We got a routine call from the Indian Coastguard last night, asking vessel, crew and route details.  This kind of call is quite standard although I always get a bit nervous for some reason.  I thought that they might demand to know why we are in the territorial waters of India, and more pointedly, why were we so close to the strategically located (even more so after the Pakistani attacks against Mumbai last year) Indian controlled Lakshadweep Islands.  The VHF officer was extremely professional, and ended the call with a note that a Sri Lankan fishing boat had sunk in the area, and one crew was still missing.  It was a fairly bumpy night, so we didn’t like his chances, but kept and ear out just in case.

The last four days have been pretty bumpy, and with our busted foresail, we have made very slow progress at the expense of lots of engine hours (and Niks appetite).

When the Coastguard called back twenty minutes later to ask more details, Joff and I thought we’d try our luck and ask if they could spare some diesel.  Sure enough, the professional chap on the VHF was amenable to the idea, and after checking sulphur content and price (“No charge.  We will give it to you”) arranged a rendez-vous.  At this stage, we were almost three hundred miles west of Cochin in a moderate swell, so I wasn’t too sure how we would manage this.  Would we come along side?  Would they launch a boat?  Would they expect us to launch our dinghy?

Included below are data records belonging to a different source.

At the ML model of the study of adsorption in HSE06 (starting from r²SCAN's structures) level, the (20-21) surface of LaPd6Si4 in P-6m2 shows an E_ads(H) from HSE06 of -0.56 eV.

According to ML-RPBE, the Fe3Sn4 (20-1) surface in C2/m has an E_ad of O using RPBE of 0.24 eV.

According to an ML model of the study of adsorption in HSE06+D4 (starting from r²SCAN+D4's structures), the MgAlGaSnGe (013) surface in Pm has an E_ads of CO (HSE06+D4) of -0.57 eV.

At the ML-r2SCAN meta-GGA level, the LiMg2AlS4 (001) surface in P1 shows a meta-GGA (r2SCAN) adsorption energy for *C of 4.59 eV.

According to ML-r2SCAN meta-GGA, the Sc9Ti4Zn2N12 (213) surface in I41/amd has a *CO adsorption energy ΔE from r2SCAN of -2.30 eV.

At the ML model of the study of adsorption in HSE06 (starting from r²SCAN's structures) level, the Ti12Rh57Ir3B (001) surface in Cm shows a ΔE_ads(OH) at the HSE06 level of -0.28 eV.

At the ML-r2SCAN meta-GGA level, the (001) surface of Hf2MoIn in P4/mmm shows a meta-GGA (r2SCAN) adsorption energy for *S of -3.67 eV.

According to ML-BEEF-vdW, on RPBE's structures, the In5Sn3Bi5Sb4 (110) surface in P42/m has an adsorption energy ΔE_O calculated with the BEEF-vdW functional of 0.47 eV.

At the ML model of the study of adsorption in HSE06 (starting from r²SCAN+rVV10's structures) level, the HfMnPt2 (111) surface in P4/mmm shows an E_ads(S) from HSE06 of -2.04 eV.

According to ML-r2SCAN meta-GGA, the CeNi2Al5 (110) surface in Immm has a meta-GGA (r2SCAN) adsorption energy for *H of -0.64 eV.

According to ML-r2SCAN meta-GGA, the (001) surface of CsLiN2H4S2O6 in P-1 has a meta-GGA (r2SCAN) adsorption energy for *H of 1.51 eV.

At the ML-r2SCAN meta-GGA level, the Zn2Ga4Se5S3 (121) surface in I-4 shows a meta-GGA (r2SCAN) adsorption energy for *H of 0.41 eV.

amorphous As52Sb17Se17Te14
functional: ML-r2SCAN+D3
remark: a learned potential made the glass
ΔE_form: 0.06 eV atom⁻¹

amorphous Si21.2Ta7.8Al3.6O67.4
functional: ML-r²SCAN
remark: a learned potential made the glass
ΔE_form: -2.93 eV atom⁻¹

amorphous GaGeAsS (atomic ratio Ga:Ge:As:S = 19:20:22:39)
functional: ML-r2SCAN+D3
remark: a learned potential made the glass
ΔE_form: -0.29 eV atom⁻¹

amorphous Sr25.2Si15.1Sc1.7O58
functional: ML-r²SCAN
remark: a learned potential made the glass
ΔE_form: -3.20 eV atom⁻¹

amorphous Sb25Se57Te18
functional: ML-r2SCAN+D3
remark: a learned potential made the glass
ΔE_form: -0.06 eV atom⁻¹

amorphous Al47Pt28La25 oxide
functional: ML-r²SCAN
remark: a learned potential made the glass
ΔE_form: -2.79 eV atom⁻¹

amorphous Ge30.5La8.1O38.1N23.3
functional: ML-r²SCAN
remark: a learned potential made the glass
ΔE_form: -1.78 eV atom⁻¹

amorphous SbTe (atomic ratio Sb:Te = 23:77)
functional: ML-r2SCAN+D3
remark: a learned potential made the glass
ΔE_form: 0.04 eV atom⁻¹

Output of a DFT surrogate.

We ran ML-r²SCAN+rVV10 shifted to the HSE06 gap on MnCu₅H₆IrS₄ in Pnnm and found that its direct-transition absorption onset at α = 1 × 10⁴ cm⁻¹ is 2.1 eV.
When AuMg₄Nb in C2/m is calculated with ML-r2SCAN, the root mean square (RMS) electron velocity on the Fermi surface is 4.9 ×10⁵ m/s.
We ran ML-r²SCAN+rVV10 shifted to the HSE06 gap on Ba₃KTe₃ClO₁₂ in P2₁/m and found that its direct-transition absorption onset at α = 10 × 10⁴ cm⁻¹ is 5.1 eV.
We ran ML-r2SCAN on Rh₅SnTa₆Zr₂ in P6₃mc (remark: probably metallic, and in good metals electrons carry most of the heat) and found that its κL,min is 0.79 W/(m·K).
When Mg₃Al₁₃Sb₈P₂Pd₃ in P-1 is calculated with ML-r²SCAN+rVV10, the theoretical density is 4.5 g/cm³.
When monocalcium gallate in Pc is calculated with ML-r2SCAN, the maximum e31,f of a clamped film is 0.7 C/m².
When Hf₉Ca₄Ba₈S₃₀ in I4/mmm is calculated with ML-r²SCAN+rVV10 and r²SCAN, the C11 is 147 GPa.
When Mg4Sc4Al2Cu3Au2 in C2/m is calculated with ML-r2SCAN, the volume-specific absorption cross-section σ_abs/V of a small sphere in H₂O (400–700 nm) is 21 μm²/μm³.
When the interface of InₓAl₁₋ₓN (x = 0.25) with MgₓZn₁₋ₓO (x = 0.375) (substrate: Al₀.₁₈₇₅Ga₀.₈₁₂₅N(0001)) is calculated with ML-HSE06+SOC, the predicted Eg(Mg₀.₃₇₅Zn₀.₆₂₅O) is 3.5 eV.
When Cr3FeC4 in Immm is calculated with ML-r2SCAN, the reflectance at 650 nm is 55 %.
We ran ML-r²SCAN with HSE06 band edges on C on O's site in Sr2GeO4 in P21/c (remark: further charges may be stable) and found that its (0/-) charge transition level below the CBM is 1.9 eV.
When GaAgSn in P63mc is calculated with ML-r2SCAN, the reflectance at 550 nm is 78 %.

We furled our mainsail and circled off the stern of the stationary coastguard boat.  We’d only seen their lights up ‘til now, but up close it was huge!  They launched a small inflatable and came along side as I maintained a little way into the wind.  On the dinghy floor were two machine guns and more importantly, a hundred litres of diesel in plastic containers.  The coastguard crew and in particular the chap in charge didn’t seem at all pleased to be sent on this errand in the middle of the night, and the resulting barked instructions resulted in considerable diesel spillage, but we had our extra fuel and the peace of mind that that gives.

The guy in charge urged me to sign a form (“quickly, quickly [my jelabi’s getting cold...]!!) stating that we’d received “technical assistance”.  They piled into their inflatable (one guy slipped on the diesel-oil-lubricated side deck and landed on their machine guns), and they were on their way.

We swabbed the diesel off the decks (and Joffs legs) and set off on our way.  The friendly VHF officer came back on the radio and wished us a “safe voyage”.